4.21.4. No Acquired Company has violated the Worker Adjustment and
Retraining Notification Act (the "WARN Act") or any similar state or local Legal
Requirement.
4.21.5. The Xxxxxxxx Corresponding Schedule lists each Applicable
Contract relating to the employment of any Person by any Acquired Company (the
"Contracted Employees"), excluding confidentiality and similar agreements sought
on a general basis from full-time employees of the Acquired Companies.
4.22 Labor Disputes; Compliance.
4.22.1. Except as set forth in the Xxxxxxxx Corresponding Schedule,
each Acquired Company has complied in all material respects with all Legal
Requirements relating to employment practices and terms and conditions of
employment, including equal employment opportunity, nondiscrimination, sexual
harassment, immigration, wages, hours, benefits, the payment of social security
and similar Taxes and occupational safety and health. No Acquired Company has
any Liability for the payment of any Taxes, fines, penalties, damages, or other
40
amounts, however designated, for failure to comply with any of the foregoing
Legal Requirements.
4.22.2. Except as disclosed in the Xxxxxxxx Corresponding Schedule:
(a) no Acquired Company has been, or is now, a party to any
collective bargaining agreement or other labor Contract;
(b) since July 31, 2001, there has not been, there is not
presently pending or existing, and, to the Knowledge of Xxxxxxxx, there is not
Threatened, any strike, slowdown, picketing, work stoppage or material employee
grievance process involving any Acquired Company;
(c) to the Knowledge of Xxxxxxxx, no event has occurred or
circumstance exists that would be reasonably likely to provide the basis for any
work stoppage or other material labor dispute;
(d) there is not pending or, to the Knowledge of Xxxxxxxx,
Threatened against any Acquired Company any Proceeding relating to the alleged
violation of any Legal Requirement pertaining to labor relations or employment
matters, including any charge or complaint filed with the National Labor
Relations Board or any comparable Governmental Body, and there is no
organizational activity or other labor dispute against or affecting any Acquired
Company or the Facilities;
(e) no application or petition for an election of or for
certification of a collective bargaining agent is pending;
(f) no grievance or arbitration Proceeding exists that might
have a Material Adverse Effect upon any Acquired Company;
(g) there is no lockout of any employees by any Acquired
Company, and no such action is contemplated by any Acquired Company; and
(h) there has been no unresolved charge of discrimination
filed against or, to the Knowledge of Xxxxxxxx Threatened, against any Acquired
Company with the Equal Employment Opportunity Commission or similar Governmental
Body.
4.23 Intellectual Property.
4.23.1. The Acquired Companies own, or possess adequate and valid
licenses or other valid rights to use, (in each case, free and clear of any
material Encumbrances and free and clear of obligations of payment except for
applicable licensing fees related to "off-the-shelf" software) all material
Intellectual Property used or held for use in connection with the business of
the Acquired Companies as currently conducted in each case. The number of valid
licenses for computers (including workstations, personal computers, and servers)

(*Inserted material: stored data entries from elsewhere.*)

First-principles data

1. YAuPd4 (No. 216): r²SCAN longitudinal speed of sound in a polycrystal 4.439 km/s, transverse speed of sound in a polycrystal 2.228 km/s, elastic Debye temperature 287.4 K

Calculated properties

We ran PBE on AgZn [P4/mmm] (Cmmm symmetry prior to relaxation) and found that its density of states within about 0.2 eV of the Fermi energy is 0.242 states/eV per atom.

Computed values

optPBE-vdW gives Hg1 S1 Se1 Zn1 (No. 160) ((0001)-plane biaxial strain: -0.5%) an energy relative to the unstrained cell of 0.388 meV/atom and a mean in-plane stress, positive in tension of -0.417 GPa.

DFT results

With PBEsol, we obtain for Nb2CAs MAX phase a N(E) within ~0.2 eV of E_F of 0.361 states/eV per atom, a VRH shear modulus G of 132.5 GPa, a Young's modulus (Voigt–Reuss–Hill average) of 331.9 GPa, an elastic constant C11 of 359.5 GPa, an elastic constant C12 of 116.1 GPa and an elastic constant C13 of 176.1 GPa.
With PBE, we obtain for the Al-Ag compound AlAg (R-3m) a N(E) within ~0.2 eV of E_F of 0.339 states/eV per atom and a mean Fermi speed of 10.23 10⁵ m/s.
Calculations on Ru2CuNi (P3m1) with LDA yield a N(E) within ~0.2 eV of E_F of 1.038 states/eV per atom and a mean Fermi speed of 3.263 10⁵ m/s.
With WC, we obtain for RuO2 (ruthenium oxide) (P4_2/mnm) ([001] axis strained uniaxially by +0.5%) a N(E) within ~0.2 eV of E_F of 0.556 states/eV per atom, a strain energy per atom of 0.341 meV per atom and a uniaxial normal stress (compression negative) of 2.246 GPa.
Calculations on CaF2-type NiSi2 (at a pressure of 15 GPa) with LDA yield a N(E) within ~0.2 eV of E_F of 0.283 states/eV per atom and a mean Fermi speed of 6.236 10⁵ m/s.
With r2SCAN, we obtain for the Mo-Ir-Cu compound Mo2IrCu (Pmm2) a N(E) within ~0.2 eV of E_F of 0.662 states/eV per atom, a mean Fermi speed of 4.122 10⁵ m/s, a direction-averaged Drude plasma frequency of 5.266 eV and a direction-averaged resistivity scaling figure of merit (ρ_0λ) of 8.978 10⁻¹⁶ Ω m².
With PW91, we obtain for HfC2 (hafnium carbide) (P6/mmm) a N(E) within ~0.2 eV of E_F of 0.280 states/eV per atom and a mean Fermi speed of 8.768 10⁵ m/s.
Calculations on Zr2TiN (P63/mmc) with r2SCAN yield a N(E) within ~0.2 eV of E_F of 0.749 states/eV per atom.
With WC, we obtain for Lu (P63/mmc) a N(E) within ~0.2 eV of E_F of 1.560 states/eV per atom and a mean Fermi speed of 3.411 10⁵ m/s.
Calculations on HfTa2C3 (I4/mmm) with PBEsol yield a N(E) within ~0.2 eV of E_F of 0.286 states/eV per atom, a VRH shear modulus G of 223.7 GPa, a Young's modulus (Voigt–Reuss–Hill average) of 541.8 GPa, an elastic constant C11 of 587.5 GPa, an elastic constant C12 of 228.2 GPa and an elastic constant C13 of 117.4 GPa.
Calculations on CaRu2P2 (calcium ruthenium phosphide) (I4/mmm) with PBEsol yield a N(E) within ~0.2 eV of E_F of 0.281 states/eV per atom, a direction-averaged Drude plasma frequency of 4.231 eV, an intraband plasma frequency ω_p (E ∥ ab) of 3.892 eV, an intraband plasma energy for polarisation parallel to the c axis of 4.838 eV, a direction-averaged resistivity scaling figure of merit (ρ_0λ) of 17.24 10⁻¹⁶ Ω m² and an in-plane ρλ product of 20.20 10⁻¹⁶ Ω m².
With LDA+SOC, we obtain for the Ni-Ga compound Ni2Ga3 (P-3m1) (under biaxial strain of +2% in the (0001) plane, other dimensions fixed) a N(E) within ~0.2 eV of E_F of 0.293 states/eV per atom.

First-principles data

a free-standing (100) film of 6 cation layers cut from non-polar orthorhombic (Pbcn) HfO2, indexed on a 4.9 × 5.7 × 5.2 Å cell, with 1 H2O taken up on each face per 30 Å² cell
functional: one-shot HSE06 on r2SCAN+rVV10 orbitals and geometries
remark: not checked against measurements
energy with respect to the bulk monoclinic (P21/c) phase and isolated H2O at 0 K: 346.1 meV per cation
E_rel of the parent crystal (reference: bulk monoclinic P21/c): 65.4 meV per cation

unsupported 5-cation-layer Hf0.5Zr0.5O2 (111) slab cleaved from the centrosymmetric orthorhombic Pbcn phase, indexed with a = 4.9 Å, b = 5.7 Å, c = 5.2 Å, alternating Hf/Zr layers, coverage of 2 H2O per 48 Å² surface cell on each side
functional: one-shot HSE06 on r2SCAN+rVV10 orbitals and geometries
remark: not checked against measurements
energy with respect to the bulk monoclinic (P21/c) phase and isolated H2O at 0 K: 154.1 meV per cation
E_rel of the parent crystal (reference: bulk monoclinic P21/c): 82.2 meV per cation

vacuum-separated ZrO2 (011) slab containing 8 cation layers and constructed from the monoclinic structure (space group P21/c), 3 H2O adsorbed on each surface per 38 Å² cell
functional: PBEsol on r2SCAN+rVV10 geometries
remark: not checked against measurements
energy with respect to the bulk monoclinic (P21/c) phase and isolated H2O at 0 K: -75.4 meV per cation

compound & symmetry & method & formation energy [eV per atom] \\
\hline
MgZnO$_2$ & R-3m, rhombohedral & DFT-r2SCAN & -2.25 \\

Computed values

rhombohedral lanthanum indium gallium iodide LaIn2GaI6 (R3, no. 146) / r2SCAN+rVV10 / formation energy: -0.90 eV per atom
AgZn15 (P-6m2) / r²SCAN / formation energy: -0.01 eV per atom
rhombohedral cesium iridium hydride Cs4IrH6 (R-3c, no. 167) / r2SCAN+rVV10 / formation energy: -0.36 eV per atom
KFeP (P4/nmm) / r2SCAN+rVV10 / formation energy: -0.43 eV per atom
Ge4Te9 (Pca21) / r2SCAN+rVV10 / formation energy: -0.02 eV per atom
tetragonal scandium magnesium antimonide Sc2MgSb2 (P4/mbm, no. 127) / r²SCAN / formation energy: -0.78 eV per atom
orthorhombic Ra2LaCu2CoO7 (Pmmm, no. 47) / r2SCAN+U / formation energy: -2.09 eV per atom
monoclinic Cs2Cu(SeO4)2·4H2O (P21/c, no. 14) / r²SCAN / formation energy: -1.12 eV per atom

First-principles data

At the r²SCAN level, wz-AlN with a cation-site Sc concentration of 27.1% ((0001) thin film under +1% biaxial strain, one quasirandom Al35Sc13N48 supercell, monodomain state) (remark: not checked against measurements) shows a piezoelectric tensor component e33 of 2.49 C m⁻², a piezoelectric tensor component e31 of -0.66 C m⁻², a piezoelectric tensor component e15 of -0.18 C m⁻² and an effective piezoelectric stress coefficient e31,f of a clamped film of -2.10 C m⁻². According to HISS, a vacancy of N in beta-Si3N4 [P63/m] (on the N site with 3 Si neighbours at a mean 1.74 Å, net spin 1 μB at charge 0 and 0 μB at charge -1, in a metastable form at charge 0) (remark: from an extrapolated curve; such barriers missed their lab check, and real ones can be far lower) has a classical barrier for electron capture at charge state 0 (configuration-coordinate diagram) of 0.95 eV. According to BEEF-vdW + harmonic transition-state theory on rescaled rev-vdW-DF2 geometries and vibrations, B ingress at the Si-terminated (111) face of CoSi2 (B areal density 2.0 nm⁻², from the energetically preferred site in the top 2.58 Å to that 2.58–5.16 Å below the surface) (remark: not checked against measurements; the thin clean slab is slightly more stable with its upper planes slid; metastable, as a structure with a displaced host atom lies over 1 eV lower) has a log₁₀ rate constant (s⁻¹) at 200 °C of 8.1, a log₁₀ rate constant (s⁻¹) at 300 °C of 9.0 and a log₁₀ rate constant (s⁻¹) at 400 °C of 9.6. At the HSE06 ΔSCF on r2SCAN geometries level, Cl on Se's site next to a vacancy of Se in 2H-WSe2 [P63/mmc] (2H polytype, at the measured lattice, charge +1, atom: Cl with 3 W at 2.43 Å, part of the defect) (remark: such values missed their lab check, which had only other elements) shows a Cl 2p core-level binding energy shift relative to substitutional Cl on the Se site in charge state +1 of 0.01 eV.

and related software held by the Acquired Companies is sufficient to cover the
number of such computers and related software currently used by them.
41
4.23.2. The use of any Intellectual Property by any Acquired Company
does not infringe on, or otherwise violate, the intellectual property rights of
any Person, and is in accordance with each applicable license pursuant to which
the Acquired Companies acquired the right to use such Intellectual Property.
None of the Acquired Companies has received any written notice of any material
adverse assertion, challenge, or adverse claim with respect to any Intellectual
Property used by any Acquired Company and to the Knowledge of Xxxxxxxx, (i) no
such claim has been Threatened in writing and (ii) there is no trademark or
registered trademark application of any Person that potentially interferes with
a registered trademark of the Acquired Companies. Each of the Acquired Companies
has made all necessary and required filings and recordations to reasonably
protect and maintain its interest in all material Intellectual Property Assets
used or held for use in connection with the business of the Acquired Companies.

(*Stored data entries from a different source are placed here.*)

Computed values

crystal	system	method	remark	result
methyl-functionalized amorphous SiO2 (model of SiOCH) with 2.8 Si-CH3/nm² and 1.4 OH/nm²	reaction O-H* + PCl3 → O-PCl2* + HCl, 1.45 nm² cell	r2SCAN+rVV10	one patch of a glass that a learned potential made; the slab may have a lower form	H–Cl separation at the saddle point for the bond that forms 2.06 Å; P–O separation at the saddle point for the bond that forms 2.18 Å; dTS(O–H) of the bond cleaved in the reaction 0.98 Å; dTS(P–Cl) of the bond cleaved in the reaction 2.35 Å; lower bound on ν_imag of the transition state 79 cm^-1; ZPE correction to the transition-state energy, relative to the separated reactants 0.01 eV
hydroxylated hexagonal La2O3(0001) (10.0 OH nm⁻²)	reaction O-H* + O-HfCl3* → (O)2HfCl2* + HCl (later ligand exchange; following O-H* + HfCl4 → O-HfCl3* + HCl; the grafted Hf is bonded to one O and two OH of the surface), 1.20 nm² cell	r2SCAN+rVV10	the saddle may be that of another motion	R(H-Cl) in the transition-state geometry, new bond 1.29 Å; TS bond length of the O–H bond that is cleaved 2.76 Å; TS bond length of the Hf–Cl bond that is cleaved 2.94 Å; lower bound on the magnitude of the imaginary frequency at the transition state 209 cm^-1
hydroxylated monoclinic ZrO2(-111), with 2.3 terminal OH, 2.3 bridging OH and 2.3 H2O per nm²	reaction O-H* + HfCl4 → O-HfCl3* + HCl (first ligand exchange), 1.33 nm² cell	r2SCAN+rVV10	-	saddle-point distance R(H···Cl) of the bond formed in the reaction 1.36 Å; saddle-point distance R(Hf···O) of the bond formed in the reaction 2.15 Å; TS bond length of the scissile O-H bond 1.59 Å; TS bond length of the scissile Hf-Cl bond 2.82 Å
Si(111) slab whose topmost Si atoms each carry one H	reaction Si-H* + SiCl4 → Si-SiCl3* + HCl (ligand exchange on a hydrogen-ended surface), 1.15 nm² cell	r2SCAN+rVV10	-	saddle-point distance R(H···Cl) of the bond formed in the reaction 1.78 Å; Si-Si distance at the transition state (a bond that the reaction forms) 2.89 Å; TS bond length of the scissile Si-H bond 1.82 Å; TS bond length of the scissile Si-Cl bond 2.78 Å; transition-state ν_imag (lower bound) 754 cm^-1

Simulation summary

[transition-state theory on r²SCAN+rVV10 (no better than guessing on published processes)] bare Cu(111) versus methylated amorphous SiO2 (a model of SiOCH), with 2.8 Si-CH3 and 1.4 OH per nm², initial uptake of bis(cyclopentadienyl)cobalt after the inhibitor acetylacetone (enol) (100 Pa; a full layer wherever it stays), under 10 Pa of precursor (remark: this method missed its lab check on sticking probabilities; first steps on ideal surfaces, not a film's selectivity; one patch of a glass that a learned potential made; the limits are for a further step that takes 1 s or no time; the slab may have a lower form; this approach missed its lab check on selectivity; uptake on Cu(111) is rough): lower bound on the orders of magnitude by which uptake is faster on Cu(111) than on SiOCH at 250 °C = -3.1, lower bound on the orders of magnitude by which uptake is faster on Cu(111) than on SiOCH at 350 °C = -3.4, upper estimate of log10 of the uptake rate on Cu(111) relative to SiOCH at 250 °C = -0.7, upper estimate of log10 of the uptake rate on Cu(111) relative to SiOCH at 350 °C = -0.5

Calculated properties

compound & symmetry & method & remark & ΔE_mix vs. I212121 BeSnPAs and I212121 BeGePAs [meV/atom] \\
\hline
Be2SnGeP2As2 & C2 & TPSS & doubtful: it includes the strain energy of another functional's geometry & 10.88 \\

4.23.3. It has been the general practice of Xxxxxxxx in recent years
to seek to secure a written consent from its full-time permanent employees
intending that rights and title in inventions, methods, artistic works and
compositions, and other ideas that are in Xxxxxxxx'x field of interest and that
are discovered, conceived, or otherwise developed by such employee (jointly or
with others) in conjunction with and during his/her employment with Xxxxxxxx
shall be "works made for hire" and shall be the sole and exclusive property of
Xxxxxxxx.
4.23.4. Since July 31, 2003, no Acquired Company has assigned or
otherwise transferred ownership of, or agreed to assign or otherwise transfer
ownership to any other Person of, any material Intellectual Property Asset.

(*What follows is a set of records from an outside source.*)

DFT results

HSE run on one added water molecule (whole or as two hydroxyls) in amorphous InGaZnO4 of low density (4.75 g/cm³), at a site beside a void where it rests at charge 0 as two hydroxyls, with O bonded to In at 2.08 Å, In at 2.10 Å, and O bonded to In at 2.03 Å (remark: a learned potential made the glass; not checked against measurements, and a related check on crystals missed; one site in one model) finished: energy change on splitting the molecule into two hydroxyl groups = -0.50 eV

| compound | symmetry | case | functional | remark | ΔHf (EF = E_VBM + Eg/2) [eV] |
|---|---|---|---|---|---|
| CuIn2PS2 | I-4m2 | Cu on In's site, in the growth that favours it most | r2SCAN with HSE06 band edges | further charges may be stable | 1.56 |
| ZrS2 | P63mc | N on S's site, site 2a at 0 0 0.12, in the growth that favours it most | r2SCAN+rVV10 with HSE06 band edges | further charges may be stable | 1.26 |
| β-PbO | Pbcm | S on O's site, in the growth that favours it most | r2SCAN+rVV10 with HSE06 band edges | further charges may be stable | 1.06 |
| S3 Sb4 Se3 | Pmc2_1, #26 | missing S atom (VS), 2b site (0.5, 0.45, 0.27), under growth conditions most favorable to the defect | r2SCAN+rVV10 with HSE06 band edges | further charges may be stable | 0.58 |
| Cd1 Mg3 Te4 | P-4m2, #115 | missing Te atom (VTe), 2g site at (0, 0.5, 0.63), under growth conditions most favorable to the defect | r2SCAN+rVV10 with HSE06 band edges | - | 2.02 |
| As4 Cd1 Ge1 In2 | I-42m, #121 | Al-for-Ge substitution (AlGe), growth conditions giving the lowest defect formation energy | r2SCAN+rVV10 with HSE06 band edges | - | 0.35 |
| AgInTeS | Cc | In vacancy, in the growth that favours it most | r2SCAN+rVV10 with HSE06 band edges | further charges may be stable | 2.08 |
| Sr2MgTeO6 | C2/m | Mg on Te's site, in the growth that favours it most | r2SCAN with HSE06 band edges | further charges may be stable | 3.87 |
| high-temperature monoclinic BiPO4 | - | missing Bi atom (VBi), growth conditions giving the lowest defect formation energy | r2SCAN with HSE06 band edges | - | 1.72 |
| F2 Ge2 Ho3 Li1 O8 | C2/c, #15 | F antisite on the O site (FO), 8f site at (0.23, 0.41, 0.67), most favorable growth conditions for the defect | r2SCAN with HSE06 band edges | - | 0.62 |
| Cu1 La3 Se7 Si1 | P6_3, #173 | F-for-Se substitution (FSe), 6c position, (x, y, z) = (0.11, 0.58, 0.73), growth chemical potentials minimizing the defect's E_form | r2SCAN+rVV10 with HSE06 band edges | - | 1.24 |
| Ir2 S3 | Pbcn, #60 | Cu at an interstitial site (Cu_i), growth conditions giving the lowest defect formation energy | r2SCAN with HSE06 band edges | - | 2.66 |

4.23.5. No Acquired Company is or ever was a member or promoter of,
or a contributor to, any industry standards body or similar organization that
could require or obligate any Acquired Company to grant or offer to any other
Person any license or right to any Intellectual Property Asset.
4.23.6. No Acquired Company owns a patent or has made a patent
application.
4.23.7. The Xxxxxxxx Corresponding Schedule contains a complete and
accurate list and summary description of all assumed fictional business names,
trade names, registered trade marks and service marks, and applications for any
of them that are used in the Acquired Companies' business as currently
conducted.
4.23.8. Except as set forth in the Xxxxxxxx Corresponding Schedule,
Xxxxxxxx owns all right, title, and interest in and to, and has a U.S. trademark
registration with respect to, the name and xxxx, "Xxxxxxxx Worldwide" as used in
the business of any Acquired Company in connection with the goods and services
offered under such name and xxxx.
4.23.9. Neither the execution, delivery or performance of this
Agreement nor the consummation of any of the Contemplated Transactions will,
with or without notice or lapse of time, result in, or give any other Person the
right or option to cause or declare (i) the release, disclosure, or delivery of
any material Intellectual Property by or to any escrow agent or other Person, or
(ii) the grant, assignment, or transfer to any other Person of any license or
other right or interest under, to, or in any material Intellectual Property.
42
4.23.10. All Xxxxxxxx Software material to the operation of the
business of the Acquired Companies as currently conducted is listed on Xxxxxxxx
Corresponding Schedule 4.23.10. None of such Xxxxxxxx Software to the Knowledge
of Xxxxxxxx:
(a) contains any bug, defect, or error (including any bug,
defect, or error relating to or resulting from the display, manipulation,
processing, storage, transmission, or use of date data) that materially and
adversely affects the use, functionality, or performance of such Xxxxxxxx
Software or any product or system containing or used in conjunction with such
Xxxxxxxx Software all as currently used in the business of the Acquired
Companies;
(b) fails to comply with any applicable warranty or other
contractual commitment relating to the use, functionality, or performance of
such software or any product or system containing or used in conjunction with
such Xxxxxxxx Software in any manner that materially and adversely affects the
use, functionality, or performance of such Xxxxxxxx Software or any product or
system containing or used in conjunction with such Xxxxxxxx Software all as
currently used in the business of the Acquired Companies; and
(c) contains any "back door," "drop dead device," "time bomb,"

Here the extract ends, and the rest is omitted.